> _WORK INSTRUCTION 1_: The text on lockdown resourcefulness says lockdown has also been a chance for several things. List each of them.
> _WORK INSTRUCTION 2_: In the text on lockdown resourcefulness, which email address should people send their description and photo to?

> _SUPPLIED TEXT_:
┌────────

Has lockdown made you or your community more resourceful?

Lockdown has created a reduced availability of certain items and many services.  In addition, it has curtailed our various face to face wellbeing, social and educational activities and for some, this has led to feeling a sense of isolation.  On the other hand, it’s also been a chance for resourceful creativity, new opportunities, innovation, readjustment, reassessment, new friendships and an enforced change of old habits.  All, of which, attribute to building a stronger resilience, both as individuals and collectively within our communities.

If you would like to share how through resourcefulness, you or your community have been able to overcome some of the issues arising from lockdown – then we’d love to hear about it.  From recipe and household substitutes, growing and DIY tips, neighbourhood lending, swapping, sharing, shopping, collecting and befriending schemes, using local resources, upcycling, entertainment through to health and alternative ways of keeping fit.  Send us a brief description and photo for inclusion in the newsletter and the TBI website to info@transitionblackisle.org

Penny Hepburn


Penny has set the ball rolling with the story and picture below.  Please send us your lockdown story to add to this page.

└────────

> _DATA_:

┌────────

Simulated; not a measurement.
{"formula": "K2Ti6O13", "space_group": "C2/m", "property": "relaxed structure and ground state", "method": {"name": "r²SCAN+D3", "program": "dft", "in_general": "The crystal is relaxed with density functional theory in a plane-wave PAW code, using r²SCAN+D3, with spin. That is r²SCAN, a meta-GGA functional, with the D3(BJ) correction for dispersion forces. DFT starts from a learned potential's guess (PET-MAD or PET-OMat) where that lies near the starting structure, and from the starting structure too where the guess goes far. A few collinear magnetic orders are tried wherever a moment survives, and the relaxation keeps the starting symmetry unless such an order lowers it. All this is at 0 K, for perfectly ordered crystals, without zero-point energy, spin–orbit coupling or a Hubbard U. D3 adds an attraction between pairs of atoms, whose strength goes by their elements and their numbers of neighbours. It is used with Becke–Johnson damping and without its three-body term. D4 has one, but its pair terms differ too, since they depend on charges and have other fitted numbers. In the binding between layers, chains or molecules, that difference outweighed the triples in about half of 38 crystals that we compared. For some elements the pairs' strength can change abruptly with the number of neighbours, which put steps of up to 75 meV per atom in the energies of their measured crystals as we scaled the cells. Such steps turned up with Cr, Mn, Fe, Co, Ni, Ge, Mo, Tc, Ru, Pd, In, Sn, W, Re, Tl and Pb, though seldom with some of them."}, "values": {"volume_Å3_per_atom": 12.55, "density_g_per_cm3": 3.61, "formation_energy_eV_per_atom": -3.215, "band_gap_eV": 3.32, "least_direct_gap_eV": 3.39, "magnetic_order": "none"}, "structure": {"cell": {"a": 15.526, "b": 3.779, "c": 9.112, "beta": 99.64}, "sites": [["K", "4i", 0.4543, 0, 0.2439], ["Ti", "4i", 0.1146, 0, 0.0968], ["Ti", "4i", 0.1703, 0, 0.4377], ["Ti", "4i", 0.2318, 0, 0.7754], ["O", "2a", 0, 0, 0], ["O", "4i", 0.0769, 0, 0.2914], ["O", "4i", 0.1336, 0, 0.6164], ["O", "4i", 0.167, 0, 0.9162], ["O", "4i", 0.2393, 0, 0.2413], ["O", "4i", 0.2967, 0, 0.5716], ["O", "4i", 0.3583, 0, 0.8864]], "relaxed_in": "r²SCAN+D3", "starting_structure": "a measured one from the Crystallography Open Database", "before_relaxation": {"space_group": "C2/m", "cell": {"a": 15.582, "b": 3.82, "c": 9.112, "beta": 99.76}, "sites": [["K", "4i", 0.454, 0, 0.2474], ["Ti", "4i", 0.1142, 0, 0.098], ["Ti", "4i", 0.1716, 0, 0.4386], ["Ti", "4i", 0.2325, 0, 0.7762], ["O", "2a", 0, 0, 0], ["O", "4i", 0.0764, 0, 0.291], ["O", "4i", 0.133, 0, 0.616], ["O", "4i", 0.1677, 0, 0.917], ["O", "4i", 0.237, 0, 0.237], ["O", "4i", 0.2964, 0, 0.572], ["O", "4i", 0.3591, 0, 0.891]]}}, "measured": ["Measured at an unlisted temperature: a = 15.582 Å, b = 3.820 Å, c = 9.112 Å and β = 99.76° (Cid-Dresdner and Buerger, Zeitschrift für Kristallographie 117, 411, 1962; COD 9008090). The relaxed volume is 1.4% smaller. In the measured cell, the relaxed fractional coordinates put every atom within 0.05 Å of its measured place."], "notes_on_the_results": {"notes": ["Relaxed K₂Ti₆O₁₃: space group C2/m, 21 atoms in the primitive cell, 12.55 Å³ per atom, 3.61 g/cm³", "Neighbours: K has 8 O at 2.67 to 3.09 Å [3 more O at 3.32 to 3.35 Å]. Ti1, Ti2 and Ti3 have 6 O at 1.76 to 2.26 Å [TiO₆ octahedron, uneven bonds, angles 78 to 109°]. O1 has 2 Ti at 1.85 Å (180° apart) and 4 K at 3.09 Å. O2 and O3 have 2 Ti at 1.80 to 1.96 Å (110° apart) and 2 K at 2.67 to 2.76 Å. O4 has 2 Ti at 1.76 and 1.95 Å (170° apart) and 2 K at 2.89 Å. O5 and O6 have 4 Ti at 1.95 to 2.26 Å. O7 has 3 Ti (2 at 1.94 and 1 at 2.05 Å). The shortest Ti–Ti distance is 3.07 Å, K–Ti 3.43 Å and K–K 3.78 Å.", "Formation energy: −3.215 eV per atom, from bcc K (space group Im-3m), ω-Ti (space group P6/mmm; r²SCAN+D3 puts this form 22 meV per atom lower than hcp Ti) and O₂ molecules.", "Magnetism: no moments survive from a start with parallel spins.", "Band gap (r²SCAN+D3): 3.32 eV, indirect, from the zone-boundary point k = (0.5, 0.5, −0.5) to Γ. The least direct gap is 3.39 eV, at the zone-boundary point k = (0.5, 0.5, 0). Here k is in the reciprocal axes of the conventional cell."]}, "run_times": {"this_calculation": ["r²SCAN+D3 single point (21 atoms, 36 k-points, spin-polarised): 30 s on 4 vCPUs (Intel Xeon).", "r²SCAN+D3 single point (21 atoms, 150 k-points): 8 s on 16 vCPUs (AMD EPYC).", "r²SCAN+D3 relaxation (21 atoms, 36 k-points, 6 steps): 9 s on 16 vCPUs (AMD EPYC).", "r²SCAN+D3 single point with band energies, 2 runs (21 atoms, 36 k-points): 10 s (bands at 89 k-points) and 11 s (bands at 54 k-points) on 16 vCPUs.", "s-dftd3, D3 dispersion energies at several volumes (21 atoms): 1 s on 4 vCPUs (AMD EPYC).", "Together these used 12 vCPU-minutes."]}}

└────────

> _TASK RESULT 1_: resourceful creativity, new opportunities, innovation, readjustment, reassessment, new friendships, an enforced change of old habits

> _TASK RESULT 2_: info@transitionblackisle.org